When somebody says something like “shift the paradigm” or “human capital,” they could be trying to sound smart (and failing), but more likely they’re attempting to avoid telling the truth. Either way, it ought to alert you that the bulls have turned their butt ends in your direction and are preparing to employ them for their intended purpose.

That’s the case with the Maine Judicial Branch Task Force on Transparency and Privacy in Court Records, a group committed to making sure the average person has as difficult a time as possible finding out what’s going on in the legal system. The task force is mostly made up of lawyers, apparently chosen for their mastery of devious verbiage. These attorneys have drafted a report calling upon the judicial system to spend $15 million to computerize all records, while making sure that hardly anybody will have easy access to them – except lawyers.

Putting it that way sounds sort of elitist and evil, because, you know, it is. What’s needed is some creative term that cloaks the idea of keeping online public records secret in the mantle of the perfectly reasonable. These folks have succeeded at that in a manner that easily qualifies as world-class. According to them, they’re not trying to thwart your right to know. They’re merely preserving an honorable doctrine.
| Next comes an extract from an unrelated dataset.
Simulation summary

tetragonal ordered Mg₀.₂₅Hg₀.₂₅Zn₀.₅Se (I-4, #82); DFT (r2SCAN); bulk modulus B0: 57 GPa
rhombohedral ordered In₀.₂Ga₀.₈P₀.₄Sb₀.₆ (R3m, #160); MACE-MPA-0 (machine-learned potential); bulk modulus B0: 55 GPa
cubic La₄Po₃Te (Pm-3m, #221); rev-vdW-DF2; bulk modulus B0: 54 GPa
orthorhombic ordered Cs₁.₅Rb₀.₅PdH₂ (Amm2, #38); DFT (PBEsol); bulk modulus B0: 15 GPa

It’s called “practical obscurity.”

Under state law, most court records are public documents, but nothing in the law says that means the public should be able to access them without undergoing enormous hassle. If you want to view case files, you have to go to the courthouse where they’re being kept, and ask for them. If you somehow manage to identify the proceeding in a way that satisfies the system’s rules, you can look the material over. Want copies? That’ll cost you, even though the originals are public property. Want to be notified when new documents are added to the files? Everybody is much too busy for that. You’ll have to come back frequently to check for yourself.

Only the most dedicated devotee of obscure legal proceedings would expend the effort required to learn the details of most court cases. So that information languishes in “practical obscurity.” Because what you don’t know couldn’t possibly hurt you.

Once the system is computerized, though, maintaining “practical obscurity” becomes tricky. In theory, anyone with minimal cyber-skills would be able to pull up all the juicy details of any case. So, the lawyerly task force has decided (with only a single dissenter, a journalist, of course) to limit access to themselves.

Everyone else will have to continue doing it the old-fashioned way, by trudging to the courthouse, where they can view the material on computer monitors just like the ones they have at home, except with more restrictions.
The task force majority argued that to do otherwise (by which they mean to respect the public’s right to know) has the potential to expose sensitive information about parties in lawsuits, and “the misuse of personal information may present personal safety, financial, and data security risks for the persons involved.”

That’s a product of the aforementioned bulls’ butts. The federal courts offer online access to their files, as do several other states. No serious problems have arisen. That’s because judges can seal parts of cases that might reveal matters that perhaps shouldn’t end up floating around in general circulation. In other words, the system already has adequate safeguards in place.

If evildoers wanted this stuff, they wouldn’t bother to wade through gigabytes of data in the court system. They’d just hack your personal computer.

It’s also worth noting that lots of participants in criminal and civil litigation, for reasons that defy common sense, regularly post damaging personal information on their Facebook pages (“Here’s a selfie of us counting the loot from the bank robbery”). If the attorneys behind this report really wanted to protect their clients’ privacy, they’d advise them not to do that.
The task force’s “practical obscurity” jargon adds to the impression that the legal system has something to hide. Unless it does, there’s no good reason not to strip away the difficulties the public encounters in gaining access to the courts.

Such stripping is hardly a “wardrobe malfunction.”